Tabz A (Kumar’s story) came to Australia as a refugee with her family in 2012, residing for the most part in Sydney’s Villawood detention centre. She and her older sisters were some of the first students to graduate from high school while incarcerated, a remarkable achievement for young women who have spent their childhood in the shadowlands of societies all over the world or held in immigration detentions. She studied Graphic Design at Western Sydney University and hopes to develop her practice in design and visual arts. Instagram Profile.

M Jafari (Arman’s story) is a Hazara refugee from Afghanistan. He fled to Australia in 2010 and was subsequently incarcerated for two years in Australian immigration detention centres. He now lives in the community in Western Sydney. Jafari began to make art in the Villawood detention centre in 2011, focusing on drawing with pencil and pen. He has exhibited artwork for Undrawing the Line, for the exhibition Utopian Pulse, Flares in the Darkroom, The Secession, Vienna (2014) and with Refugee Art Project in Telling Tales: Excursions in narrative form, MCA, Sydney (2016).

Leila (Yehye’s story) came to Australia from Iran as a refugee seven years ago. She and other refugees have been left in a state of limbo on punitive visas by the Australian government. She is not allowed to study but has enjoyed developing her art practice over the past three years. 

Photographers

Abdul Karim Hekmat (Zaki’s story) is a freelance writer, journalist and photographer. He arrived as a refugee from Afghanistan in 2001 and spent five months in detention in Australia. Since graduating with honours from UTS under a temporary protection visa scheme, Abdul has written for The Saturday Paper, Fairfax Media and the Guardian on refugees and asylum seekers. In 2016, he was awarded the Humanitarian Award and was a finalist for the United Nations Media Peace Award and Amnesty International Media Award. He is a PhD candidate at UTS and a board member of the Refugee Council of Australia.
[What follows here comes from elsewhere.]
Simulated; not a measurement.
{"formula": "ZnO", "space_group": "P6_3mc", "property": "a dopant's or impurity's charge states, levels and formation energy", "of": {"defect": "Fe on Zn's site"}, "series": ["Guests on Zn's site in ZnO (P6_3mc)", "Fe on Zn's site in different crystals"], "results": {"r²SCAN": {"method": {"name": "r²SCAN supercell at one k-point, searched from several starting structures in PBEsol, corrected for its size, and set against HSE06's band edges", "program": "VASP 6.6.1 for the supercells and the alignment of the band edges, and our DFT code for the host's permittivities, gap in HSE06 and competing phases, with our own scripts for the search, the relaxations and the size correction", "known_error": "As it's run here, against 45 measured levels of 3d metals on a site (19 in Si or Ge), this method was 0.21 eV off on average, or 17% of the gap (101% at worst), and mostly too high, where guessing mid-gap is 24% off. Any that it didn't find in the gap (8) count as at its edge. That missed our pass mark, since it often mistook the change from one guest to another. As it's run here, 30 levels of 3d metals were 0.19 eV from measured ones on average, or 22% of their mean depth, and mostly too high. Any that it didn't find in the gap (1) count as at its edge. The tests of the method as it's run here weren't blind: the calculation, and our rules for which values count, were refined after results on those cases had been seen, though nothing was fitted to them. With earlier builds and no larger supercell, a blind test passed our mark on 28 levels of Ti to Cu, nearly all in tetrahedral semiconductors, whose depths were 0.18 eV from measured ones on average (21% of the mean depth), though both in gaps of over 3.5 eV were 0.8 eV too high. Formation energies were checked only for 8 interstitial 3d metals in Si, and were 0.43 eV (16%) from measured ones on average, and mostly too low.", "formation_energies": "They are VASP's, and aren't shifted to our DFT code's, since no repeat in that code gave one. Only one of the host's elements is set by our DFT code's formation energy of the host. VASP's PAW files here are lighter, and on 247 binary compounds such files' formation energies differed from our DFT code's by 2% on average, but by up to 0.6 eV an ion in oxides."}, "values": {"stable_charges": null, "transition_levels": null, "formation_energy_with_fermi_level_at_valence_band_top_eV": null, "formation_energy_with_fermi_level_in_mid_gap_eV": null}}, "HSE06": {"method": {"name": "HSE06 supercell at one k-point, with the atoms relaxed from where r²SCAN left them after a search in PBEsol, and also from where the other hybrid did, and corrected for its size", "program": "Our DFT code, after the semilocal runs in VASP 6.6.1, with our own scripts for the search, the relaxations and the size correction", "known_error": "As it's run here, against 45 measured levels of 3d metals on a site (19 in Si or Ge), this method was 0.18 eV off on average, or 16% of the gap (101% at worst), where guessing mid-gap is 24% off. Any that it didn't find in the gap (7) count as at its edge. That missed our pass mark, since it often mistook the change from one guest to another. As it's run here, 30 levels of 3d metals were 0.18 eV from measured ones on average, or 21% of their mean depth. Any that it didn't find in the gap (5) count as at its edge. The tests of the method as it's run here weren't blind: the calculation, and our rules for which values count, were refined after results on those cases had been seen, though nothing was fitted to them."}, "values": {"stable_charges": null, "transition_levels": null}}, "DD-RSH-CAM": {"method": {"name": "DD-RSH-CAM supercell at one k-point, with the atoms relaxed from where r²SCAN left them after a search in PBEsol, and corrected for its size", "program": "Our DFT code, after the semilocal runs in VASP 6.6.1, with our own scripts for the search, the relaxations and the size correction", "known_error": "As it's run here, against 42 measured levels of 3d metals on a site (19 in Si or Ge), this method was 0.23 eV off on average, or 19% of the gap (89% at worst), where guessing mid-gap is 24% off. Any that it didn't find in the gap (7) count as at its edge. That missed our pass mark, since it often mistook the change from one guest to another. It gave no value for 3 more. As it's run here, 27 levels of 3d metals were 0.44 eV from measured ones on average, or 51% of their mean depth. We count that as a miss. Any that it didn't find in the gap (7) count as at its edge. It gave no value for 3 more, which may be the harder ones. The tests of the method as it's run here weren't blind: the calculation, and our rules for which values count, were refined after results on those cases had been seen, though nothing was fitted to them."}, "values": {"stable_charges": null, "transition_levels": null}}}, "agreement": "No functional gave this defect settled charges or levels, so there are none to compare. At a charge of +2 their spins differ, with a net moment of 2 μB in r²SCAN, 2 μB in HSE06 and 4 μB in DD-RSH-CAM.", "explaining_quantities": {"about": "These are for the first supercell, and the charges that came out stable, except those whose energy is only an estimate. Each functional relaxes from the last one's structure, and stops once it's predicted to gain under 8 meV more, so distances may be a few hundredths of an Å off its own minimum, or still the last one's. One k-point can split bonds that should be equal, by as much as 6% for a soft centre in a narrow gap, and so a splitting of that size doesn't show a real distortion. A guest's move off its site may be false too. Of 364 states in cubic crystals that ended on their sites in r²SCAN in two other supercells, one with four k-points, 33 lie over 0.1 Å off in a cell like this one, and three by 0.3 to 0.9 Å. Orbitals are Kohn–Sham ones at the supercell's one k-point, which misses the band edges, and count from that functional's own valence-band top with no correction for the cell's charge, so they aren't transition levels. The nearest atoms needn't all be bonded.", "host_band_edges_on_r²SCAN's_structure_with_the_mean_potentials_aligned": {"r²SCAN": {"valence_band_top_eV": 0.0, "conduction_band_bottom_eV": 1.23}, "HSE06": {"valence_band_top_eV": -0.91, "conduction_band_bottom_eV": 1.63}}, "r²SCAN": {"moments_and_shares": "within VASP's atomic spheres", "nearest_atoms_of_the_replaced_atom_Å": {"O": [1.97, 1.97, 1.97, 1.98]}, "by_charge": {"+1": {"is_settled": false, "no_atom_moved_in_this_functional": true, "nearest_atoms_Å": {"O": [1.9, 1.9, 1.9, 1.9]}, "guest_off_its_site_Å": 0.01, "largest_move_of_a_host_atom_Å": 0.08, "the_cell's_moment_μB": 5, "moment_on_the_guest_μB": 4.01, "highest_filled_orbital": {"eV": -0.16, "percent_on_the_guest": 1}, "lowest_empty_orbital": {"eV": 1.76, "percent_on_the_guest": 87}}}}, "HSE06": {"moments_and_shares": "Hirshfeld's and Voronoi's, in our DFT code", "nearest_atoms_of_the_replaced_atom_Å": {"O": [1.97, 1.97, 1.97, 1.98]}, "by_charge": {"+1": {"is_settled": false, "nearest_atoms_Å": {"O": [1.89, 1.89, 1.89, 1.89]}, "guest_off_its_site_Å": 0.01, "largest_move_of_a_host_atom_Å": 0.09, "the_cell's_moment_μB": 5, "moment_on_the_guest_μB": 4.15, "highest_filled_orbital": {"eV": -0.18, "percent_on_the_guest": 0}, "lowest_empty_orbital": {"eV": 3.34, "percent_on_the_guest": 5}}}}, "DD-RSH-CAM": {"moments_and_shares": "Hirshfeld's and Voronoi's, in our DFT code", "nearest_atoms_of_the_replaced_atom_Å": {"O": [1.97, 1.97, 1.97, 1.98]}, "by_charge": {"+2": {"is_settled": false, "nearest_atoms_Å": {"O": [1.88, 1.89, 1.89, 1.89]}, "guest_off_its_site_Å": 0.01, "largest_move_of_a_host_atom_Å": 0.29, "the_cell's_moment_μB": 4, "moment_on_the_guest_μB": 4.37, "highest_filled_orbital": {"eV": -0.07, "percent_on_the_guest": 0}, "lowest_empty_orbital": {"eV": 2.84, "percent_on_the_guest": 0}}, "+1": {"is_settled": false, "nearest_atoms_Å": {"O": [1.88, 1.88, 1.88, 1.89]}, "guest_off_its_site_Å": 0.01, "largest_move_of_a_host_atom_Å": 0.1, "the_cell's_moment_μB": 5, "moment_on_the_guest_μB": 4.37, "highest_filled_orbital": {"eV": -0.2, "percent_on_the_guest": 0}, "lowest_empty_orbital": {"eV": 4.75, "percent_on_the_guest": 1}}}}}, "structure": {"host": {"relaxed_in": "r²SCAN", "relaxed_by": "our DFT code", "cell": {"a": 3.235, "c": 5.212}, "sites": [["Zn", "2b", "1/3", "2/3", 0], ["O", "2b", "1/3", "2/3", 0.3796]], "starting_structure": "a measured one from the Crystallography Open Database"}, "defect_in_r²SCAN": {"supercell_vectors_Å": [[9.706, 0.0, 0.0], [4.853, 8.406, 0.0], [0.0, 0.0, 10.423]], "the_16_nearest_atoms_from_the_guest_by_charge_Å": {"+1, not settled": [["O", -0.01, -0.01, 1.9], ["O", 1.56, -0.89, -0.61], ["O", 0.0, 1.8, -0.61], ["O", -1.56, -0.9, -0.61], ["O", -0.02, -0.01, -3.22], ["Zn", -0.02, 1.86, -2.63], ["Zn", 1.61, -0.95, -2.63], ["Zn", -0.01, 1.88, 2.62], ["Zn", 1.62, -0.96, 2.62], ["Zn", -1.65, -0.96, 2.62], ["Zn", -1.64, -0.95, -2.63], ["Zn", -1.61, -2.82, 0.0], ["Zn", -3.25, 0.02, 0.0], ["Zn", 1.62, -2.82, 0.0], ["Zn", 1.64, 2.82, 0.0], ["Zn", -1.63, 2.82, 0.0]]}}}, "notes": {"on all the methods": ["Charges from +2 to −2 were calculated, in a supercell of 72 atoms whose images lie 9.7 Å apart. There, at one mean-value k-point, away from Γ, VASP relaxed 28 defect structures with PBEsol, and then, with r²SCAN, the best at each charge that the defect held. A relaxation stops, often at its first step in the second functional, once it is predicted to gain under 4 meV more in the first or 8 meV in the second, and that gain is counted. One that runs out of steps may have up to 50 meV left. The size correction (after Kumagai and Oba) uses a static permittivity of 8.8 to 9.7 by axis.", "An electron that might trap itself beside it wasn't sought.", "Only the nearest neighbours are listed,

Amir Kamrani (Hani’s story) is an Afghan/Hazara refugee who came to Australia in 2012 and spent a year in detention. He now lives in suburban Sydney. After completing his HSC in 2015, Amir won a scholarship to the Academy of Film, Theatre and Television, earning his Bachelor of Screen and Media in Film Directing and Cinematography in 2018. He has worked on international feature and documentary films and for Australian television networks including the ABC, Seven Network, and SBS. Amir has made more than 10 short films, including Voice of Mother, which won the Best Narrative and Best Directing awards from IFEFA. Instagram Profile

Jamila Shah (Elaheh’s story) is a natural light photographer from Adelaide, South Australia. She first held an SLR camera in 2010, at her high school. ‘I started a journey there, learning with great enthusiasm and curiosity, this magnificent technique,’ she says. ‘One day my daughter arrived, and two years later my son, who gave me the inspiration I feel today photographing children, family and maternity sessions. Without a doubt, it was the right path. Today I go with my head full of images, I am happy to dedicate myself exclusively to family photography with a unique artistic style and a love for candids. I hope when you look at my work, you find your own individual meanings to each piece.’